WORK ITEM —
Copy every line of the entries that includes the word "sheet".

*** PROVIDED DATA Section Begins ***

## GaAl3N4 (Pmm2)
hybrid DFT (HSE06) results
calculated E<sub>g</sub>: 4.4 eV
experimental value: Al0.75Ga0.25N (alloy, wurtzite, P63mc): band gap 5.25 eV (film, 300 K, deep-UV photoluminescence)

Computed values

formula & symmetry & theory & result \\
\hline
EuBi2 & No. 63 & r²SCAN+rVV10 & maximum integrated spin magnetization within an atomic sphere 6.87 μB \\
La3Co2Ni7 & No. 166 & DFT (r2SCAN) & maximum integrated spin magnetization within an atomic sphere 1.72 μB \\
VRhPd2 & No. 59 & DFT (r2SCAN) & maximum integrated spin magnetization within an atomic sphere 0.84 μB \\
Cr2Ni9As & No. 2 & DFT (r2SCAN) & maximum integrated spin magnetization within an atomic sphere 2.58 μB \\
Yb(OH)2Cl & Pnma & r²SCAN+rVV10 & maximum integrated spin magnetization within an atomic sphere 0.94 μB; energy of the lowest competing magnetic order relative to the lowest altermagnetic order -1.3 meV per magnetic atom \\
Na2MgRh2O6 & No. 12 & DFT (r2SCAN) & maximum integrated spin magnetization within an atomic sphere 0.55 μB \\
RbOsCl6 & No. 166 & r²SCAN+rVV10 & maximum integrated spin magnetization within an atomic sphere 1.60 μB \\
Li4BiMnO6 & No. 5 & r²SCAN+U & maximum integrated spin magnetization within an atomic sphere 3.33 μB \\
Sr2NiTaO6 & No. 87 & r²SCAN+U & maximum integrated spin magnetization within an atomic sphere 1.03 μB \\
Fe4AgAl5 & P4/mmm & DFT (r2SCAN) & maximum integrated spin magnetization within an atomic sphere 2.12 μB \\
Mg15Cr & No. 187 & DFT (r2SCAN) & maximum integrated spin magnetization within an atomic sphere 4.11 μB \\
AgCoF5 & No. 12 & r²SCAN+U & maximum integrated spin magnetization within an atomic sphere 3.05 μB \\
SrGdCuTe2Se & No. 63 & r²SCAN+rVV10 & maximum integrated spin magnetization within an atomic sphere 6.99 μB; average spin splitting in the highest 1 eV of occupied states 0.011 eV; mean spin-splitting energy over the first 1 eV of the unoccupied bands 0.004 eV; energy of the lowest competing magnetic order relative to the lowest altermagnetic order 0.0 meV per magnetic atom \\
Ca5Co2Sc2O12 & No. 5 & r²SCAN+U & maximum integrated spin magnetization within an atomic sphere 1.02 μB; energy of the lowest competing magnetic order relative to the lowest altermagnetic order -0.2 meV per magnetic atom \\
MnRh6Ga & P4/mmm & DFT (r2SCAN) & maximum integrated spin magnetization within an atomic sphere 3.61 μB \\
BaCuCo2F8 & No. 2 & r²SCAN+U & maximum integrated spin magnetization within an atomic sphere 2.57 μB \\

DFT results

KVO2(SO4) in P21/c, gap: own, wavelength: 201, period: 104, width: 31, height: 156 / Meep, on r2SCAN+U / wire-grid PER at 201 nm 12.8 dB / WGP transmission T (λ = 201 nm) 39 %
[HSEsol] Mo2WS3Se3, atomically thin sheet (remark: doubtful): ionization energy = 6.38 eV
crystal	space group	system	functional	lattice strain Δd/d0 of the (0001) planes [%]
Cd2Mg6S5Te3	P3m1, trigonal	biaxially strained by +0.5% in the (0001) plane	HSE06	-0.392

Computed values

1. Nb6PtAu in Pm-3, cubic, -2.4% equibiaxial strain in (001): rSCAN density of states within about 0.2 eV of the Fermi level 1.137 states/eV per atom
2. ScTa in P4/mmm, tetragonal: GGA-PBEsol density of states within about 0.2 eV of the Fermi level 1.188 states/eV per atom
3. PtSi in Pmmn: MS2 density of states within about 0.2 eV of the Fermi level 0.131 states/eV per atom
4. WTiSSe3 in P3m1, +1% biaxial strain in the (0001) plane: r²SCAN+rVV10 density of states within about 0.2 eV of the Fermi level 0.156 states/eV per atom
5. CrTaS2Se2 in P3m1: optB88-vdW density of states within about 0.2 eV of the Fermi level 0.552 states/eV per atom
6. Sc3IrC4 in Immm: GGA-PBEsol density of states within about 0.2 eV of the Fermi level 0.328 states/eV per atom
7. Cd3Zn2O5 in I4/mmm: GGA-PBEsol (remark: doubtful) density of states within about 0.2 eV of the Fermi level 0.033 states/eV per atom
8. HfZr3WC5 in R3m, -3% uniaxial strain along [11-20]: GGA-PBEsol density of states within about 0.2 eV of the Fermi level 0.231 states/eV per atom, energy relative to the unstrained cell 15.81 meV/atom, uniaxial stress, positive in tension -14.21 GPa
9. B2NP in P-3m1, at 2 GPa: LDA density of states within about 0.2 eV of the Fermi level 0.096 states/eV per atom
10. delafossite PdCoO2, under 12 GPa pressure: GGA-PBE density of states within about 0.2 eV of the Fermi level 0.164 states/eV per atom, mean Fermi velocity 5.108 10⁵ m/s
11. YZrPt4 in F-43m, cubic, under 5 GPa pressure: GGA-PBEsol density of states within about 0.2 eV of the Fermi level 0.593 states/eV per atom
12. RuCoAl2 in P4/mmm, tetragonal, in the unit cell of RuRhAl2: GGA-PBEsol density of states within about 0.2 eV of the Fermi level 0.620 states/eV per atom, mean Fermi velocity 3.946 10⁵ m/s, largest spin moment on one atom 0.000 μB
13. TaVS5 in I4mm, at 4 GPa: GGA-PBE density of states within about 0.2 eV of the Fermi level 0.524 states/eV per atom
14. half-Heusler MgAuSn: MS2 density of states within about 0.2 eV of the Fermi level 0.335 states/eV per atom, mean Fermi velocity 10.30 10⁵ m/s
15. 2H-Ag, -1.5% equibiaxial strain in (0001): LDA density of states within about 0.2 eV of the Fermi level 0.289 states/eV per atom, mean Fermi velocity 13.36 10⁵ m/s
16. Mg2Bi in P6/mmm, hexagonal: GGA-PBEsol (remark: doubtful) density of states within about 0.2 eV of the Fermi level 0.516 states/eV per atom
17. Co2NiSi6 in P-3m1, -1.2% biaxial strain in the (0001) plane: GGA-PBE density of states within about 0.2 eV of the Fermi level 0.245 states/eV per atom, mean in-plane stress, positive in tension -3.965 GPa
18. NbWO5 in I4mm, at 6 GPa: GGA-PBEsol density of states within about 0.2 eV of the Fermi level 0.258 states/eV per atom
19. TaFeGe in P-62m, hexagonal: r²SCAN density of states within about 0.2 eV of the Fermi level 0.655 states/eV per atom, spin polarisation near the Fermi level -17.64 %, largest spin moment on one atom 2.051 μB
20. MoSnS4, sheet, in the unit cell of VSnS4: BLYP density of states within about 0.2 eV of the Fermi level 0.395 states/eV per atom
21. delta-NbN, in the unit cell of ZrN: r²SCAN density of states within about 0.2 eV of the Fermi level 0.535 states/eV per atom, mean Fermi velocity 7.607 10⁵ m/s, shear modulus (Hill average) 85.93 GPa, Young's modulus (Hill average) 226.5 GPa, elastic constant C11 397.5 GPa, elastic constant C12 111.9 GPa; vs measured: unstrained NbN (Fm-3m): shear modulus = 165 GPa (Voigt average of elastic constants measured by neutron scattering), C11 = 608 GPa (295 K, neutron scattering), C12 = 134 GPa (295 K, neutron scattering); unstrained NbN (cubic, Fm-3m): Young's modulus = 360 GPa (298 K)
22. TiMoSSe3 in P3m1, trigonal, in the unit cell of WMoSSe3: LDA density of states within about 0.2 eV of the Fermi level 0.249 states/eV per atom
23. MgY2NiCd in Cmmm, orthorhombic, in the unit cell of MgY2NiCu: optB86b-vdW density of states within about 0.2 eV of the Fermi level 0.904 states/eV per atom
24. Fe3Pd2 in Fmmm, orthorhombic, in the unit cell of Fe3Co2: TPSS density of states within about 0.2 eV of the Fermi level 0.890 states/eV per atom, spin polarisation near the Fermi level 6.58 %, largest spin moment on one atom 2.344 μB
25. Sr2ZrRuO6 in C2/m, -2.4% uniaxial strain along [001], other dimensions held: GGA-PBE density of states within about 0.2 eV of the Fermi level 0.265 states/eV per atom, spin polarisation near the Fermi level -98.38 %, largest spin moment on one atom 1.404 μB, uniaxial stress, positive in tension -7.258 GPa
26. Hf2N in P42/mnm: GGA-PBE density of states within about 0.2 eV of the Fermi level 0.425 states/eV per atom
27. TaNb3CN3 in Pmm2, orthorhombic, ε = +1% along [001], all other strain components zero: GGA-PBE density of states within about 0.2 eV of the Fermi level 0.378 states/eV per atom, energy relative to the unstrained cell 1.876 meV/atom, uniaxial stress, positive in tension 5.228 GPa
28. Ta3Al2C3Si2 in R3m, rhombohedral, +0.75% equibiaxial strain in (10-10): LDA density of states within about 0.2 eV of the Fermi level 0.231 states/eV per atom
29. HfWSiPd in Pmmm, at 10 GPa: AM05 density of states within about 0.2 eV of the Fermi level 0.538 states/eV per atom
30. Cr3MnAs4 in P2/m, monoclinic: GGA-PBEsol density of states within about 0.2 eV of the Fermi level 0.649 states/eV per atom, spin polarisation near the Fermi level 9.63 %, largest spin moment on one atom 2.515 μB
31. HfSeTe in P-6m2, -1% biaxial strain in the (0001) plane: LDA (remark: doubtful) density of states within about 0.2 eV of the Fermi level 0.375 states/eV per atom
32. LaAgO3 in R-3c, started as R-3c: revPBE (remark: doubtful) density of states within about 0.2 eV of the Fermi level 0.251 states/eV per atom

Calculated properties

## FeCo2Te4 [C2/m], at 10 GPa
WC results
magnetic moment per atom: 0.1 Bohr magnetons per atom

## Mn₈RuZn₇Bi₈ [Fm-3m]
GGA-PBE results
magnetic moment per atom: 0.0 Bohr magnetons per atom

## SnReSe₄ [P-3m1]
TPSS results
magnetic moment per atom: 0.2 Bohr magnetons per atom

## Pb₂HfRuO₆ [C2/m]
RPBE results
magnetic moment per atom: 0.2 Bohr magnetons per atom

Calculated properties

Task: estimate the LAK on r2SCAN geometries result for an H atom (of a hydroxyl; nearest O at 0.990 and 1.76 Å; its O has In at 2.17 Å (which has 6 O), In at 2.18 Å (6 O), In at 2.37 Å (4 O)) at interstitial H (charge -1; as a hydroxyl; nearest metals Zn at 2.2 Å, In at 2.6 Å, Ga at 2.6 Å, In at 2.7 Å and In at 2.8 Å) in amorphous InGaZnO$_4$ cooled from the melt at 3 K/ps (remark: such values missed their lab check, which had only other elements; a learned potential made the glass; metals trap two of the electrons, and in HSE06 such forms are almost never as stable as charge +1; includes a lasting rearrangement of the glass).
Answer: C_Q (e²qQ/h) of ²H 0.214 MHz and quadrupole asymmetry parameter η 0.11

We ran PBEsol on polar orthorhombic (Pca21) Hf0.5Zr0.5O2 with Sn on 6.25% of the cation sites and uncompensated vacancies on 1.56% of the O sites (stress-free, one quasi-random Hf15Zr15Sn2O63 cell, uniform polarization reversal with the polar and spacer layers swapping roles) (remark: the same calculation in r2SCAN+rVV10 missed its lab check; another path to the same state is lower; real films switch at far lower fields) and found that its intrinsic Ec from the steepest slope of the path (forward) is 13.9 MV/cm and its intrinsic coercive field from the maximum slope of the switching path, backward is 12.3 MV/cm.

*** PROVIDED DATA Section Ends ***

RESPONSE TO THE TASK —
[HSEsol] Mo2WS3Se3, atomically thin sheet (remark: doubtful): ionization energy = 6.38 eV
20. MoSnS4, sheet, in the unit cell of VSnS4: BLYP density of states within about 0.2 eV of the Fermi level 0.395 states/eV per atom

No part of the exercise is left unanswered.